I hadn’t spent much time on a real-life subway. Having grown up in a small town, the extent of my experience of public transportation was pretty limited. For the most part, it amounted to nothing more than my buddy driving over to pick me up, or, regarding my earlier years, being packed into a rowdy school bus full of children who, to my endless adolescent torture, played out their impish roles as products of bad parenting. 

As we descended into the deep underground, leaping from one escalator to the next, I half expected to meet up with the earth’s core. Backtracking a few missed turns, we finally stumbled upon out platform, which began to tremble. Two beams of light raced toward us, flooding the dark tunnel encompassing them. Our train screeched to a holt and flung open the doors. A hard light with the same wattage as a bug light burned out my retinas before I noticed that inside was a certain mix of society you don’t see everyday. Besides a federal prison, it was the only place I could imagine where all classes of society are jammed into one place together. Homeless men sat next to big shot lawyers reading the Washington Post. Blue-haired elderly women shared seats with gothic teenagers, clutching their skateboards, packed away into their own little worlds, just them and the tunes pumping from their i-Pods.

I was just starting to get the hang of the Metro, even liking it a bit, when it came to a stop and picked up a rather intimidating man with a physique that could hurt someone, a moustache, a battered army jacket, and a head that was skinned to the quick.

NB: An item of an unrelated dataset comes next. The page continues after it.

Computed values

Calculations on Cu on Ga's site in wurtzite GaN (P63mc) (charge +1, spin 3/2, about C3v symmetry) with DD-PBE0 on HSE06 geometries yield a net spin on all the Cu atoms of 0.84 electrons, a net spin on all the Ga atoms of 0.01 electrons and a net spin on all the N atoms of 2.15 electrons. With DD-PBE0 on HSE06 geometries, we obtain for a Cuᵢ center in zinc-blende Si₀.₅Ge₀.₅ (F4̄3m) (an ordered alloy, charge 0, spin 1/2, about Td symmetry) (remark: probably depends on the cell's size) a net spin on all the Cu atoms of 0.12 electrons, a net spin on all the Ge atoms of 0.31 electrons and a net spin on all the Si atoms of 0.56 electrons. With DD-PBE0 on HSE06 geometries, we obtain for a Cu(Ga) center in β-gallium(III) oxide (C2/m) (charge 0, spin 1, on the Ga site with 6 O at a mean 2.00 Å, about Cs symmetry) a net spin on all the Cu atoms of 1.11 electrons, a net spin on all the Ga atoms of 0.01 electrons and a net spin on all the O atoms of 0.88 electrons. Calculations on a Cu(Hf) center in monoclinic hafnia (P2₁/c) (charge -2, spin 1/2, about C1 symmetry) with HSE06 yield a net spin on all the Cu atoms of 0.75 electrons, a net spin on all the Hf atoms of 0.01 electrons and a net spin on all the O atoms of 0.24 electrons. With HSE06, we obtain for Cu on Hf's site in HfZrO4 (Pc) (polar orthorhombic phase, Hf and Zr in alternate (001) planes, charge +2, spin 3/2, about C1 symmetry) (remark: a lower, rearranged state exists) a net spin on all the Cu atoms of 0.00 electrons, a net spin on all the Hf atoms of -0.04 electrons, a net spin on all the O atoms of 3.09 electrons and a net spin on all the Zr atoms of -0.05 electrons. Calculations on a V(O)-Cu(Zn) pair in wurtzite zinc oxide (P6₃mc) (charge +2, spin 1/2, about Cs symmetry) with DD-PBE0 on HSE06 geometries yield a net spin on all the Cu atoms of 0.72 electrons, a net spin on all the O atoms of 0.27 electrons and a net spin on all the Zn atoms of 0.01 electrons. Calculations on a Cu(In) center in bixbyite indium(III) oxide (Ia3̄) (charge +1, spin 3/2, on the In site with 6 O at a mean 2.18 Å, about C1 symmetry) with HSE06 (remark: the ground state is unsure) yield a net spin on all the Cu atoms of 1.03 electrons, a net spin on all the In atoms of -0.03 electrons and a net spin on all the O atoms of 2.01 electrons. Calculations on Cu on Si's site in diamond cubic Si (Fd-3m) (charge +1, spin 1, about C3v symmetry) with PBEsol on HSE06 geometries (remark: the ground state is unsure) yield a net spin on all the Cu atoms of 0.28 electrons and a net spin on all the Si atoms of 1.72 electrons. With r2SCAN on HSE06 geometries, we obtain for a Cu(Ti) center in rutile titanium dioxide (P4₂/mnm) (charge -2, spin 1/2, about C2h symmetry) a net spin on all the Cu atoms of 0.69 electrons, a net spin on all the O atoms of 0.33 electrons and a net spin on all the Ti atoms of -0.01 electrons. Calculations on Cu on Zr's site in monoclinic ZrO2 (P21/c) (charge 0, spin 1/2, about C1 symmetry) with DD-PBE0 on HSE06 geometries yield a net spin on all the Cu atoms of 0.00 electrons, a net spin on all the O atoms of 1.03 electrons and a net spin on all the Zr atoms of -0.03 electrons. With DD-PBE0 on HSE06 geometries, we obtain for a Cuᵢ center in α-quartz silica (P3₂21) (charge +2, spin 1/2, about C1 symmetry) a net spin on all the Cu atoms of 0.85 electrons, a net spin on all the O atoms of 0.15 electrons and a net spin on all the Si atoms of 0.00 electrons.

He did not sit down but stayed standing, holding on to the rail. “Good morning,” he announced, loud and clear, to two poor teenagers sitting nearby. His articulation was impeccable and fast, like the man on the old 80’s Micro Machines commercial, but with a deeper, richer tone.

His remarkable monologue first began with the Boston Red Sox - this I suppose because the one kid had on a Red Sox hat. He prattled on about a player for “The Sox” a long time ago who was appropriately nicknamed the human vaccuum cleaner, because of his ability to suck up sizzling ground balls from the field. From there, he continued to bounce from story to story, each showing zero relevance to the last, until finally he landed on the dangers of drug abuse. He blamed drugs for his inability to stick to one chain of thought for no longer than ten seconds at a time. I believed him. And Jess did, too, even though neither of us spoke a word about it until the man was off our train and at least two Metro stops behind us. Drugs had messed up his brain, and now he was a living poster child to all teenagers everywhere.

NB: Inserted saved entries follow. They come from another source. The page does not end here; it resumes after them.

Compound	Symmetry	Functional	Result
LaAg	Pnma	DFT (r2SCAN)	formation energy -0.27 eV per atom
Ag3Au5S4	P1	hybrid DFT (HSE06)	theoretical least direct gap 0.93 eV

Computed values

1. NSr4Te2 (space group I4/mmm, tetragonal): r2SCAN+rVV10 bulk modulus 39 GPa
2. Hf3Nb3Sn2 (space group R32): DFT-r2SCAN bulk modulus 136 GPa
3. TiNbSi (space group Pnma): DFT-r2SCAN bulk modulus 161 GPa
4. Sr2InSn4 intermetallic (space group P2_1/m, monoclinic): DFT-r2SCAN bulk modulus 36 GPa
5. SrCo2O4 (space group P21/m): r2SCAN+U bulk modulus 169 GPa
6. Y2ZrRh3 intermetallic (space group P-3m1, trigonal): DFT-r2SCAN bulk modulus 132 GPa
7. Bi2Cu2O4SrTe2 (space group I4/mmm, tetragonal): r2SCAN+rVV10 bulk modulus 44 GPa
8. Y3Ru2Al9 intermetallic (space group Immm, orthorhombic): DFT-r2SCAN bulk modulus 105 GPa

Then, just as quickly as drugs came up, he dropped the subject all together, and began again about ”The Sox”. Then it was drugs again. For his grand finale, he spoke of his faith in Jesus and how, why, just last night, for reasons unknown, he found a loaded gun stuck in his face.

When he finally reached his destination - thank the Lord - he got off, and everyone in our car sighed with relief and searched for someone or something sane to focus on for a bit.

Other than that, the Metro wasn’t such a bad way to get around. However, I did find it tough picturing Abraham Lincoln, back in the day, riding it to work.          

            

4 Responses to “The D.C. Metro”

D wrote a comment on November 21, 2007

Our school did fund a trip to DC but I believe you had to have a certain GPA to go….. I didn’t make the trip.

jhodson wrote a comment on November 21, 2007

O, oops. Thanks, D. Well, I guess I kind of missed the boat on that one…

jhodson wrote a comment on November 21, 2007

There, I changed the beginning. Don’t want to give Roger O. Borror a bad rap, even though it’s long been demolished to the ground.

D wrote a comment on November 21, 2007

Good stuff. I am not sure if it was Jr. High or High School but either way I think you accurately represented the Hurry’n Hurricanes. I hope you and Jess have a Happy Thanksgiving!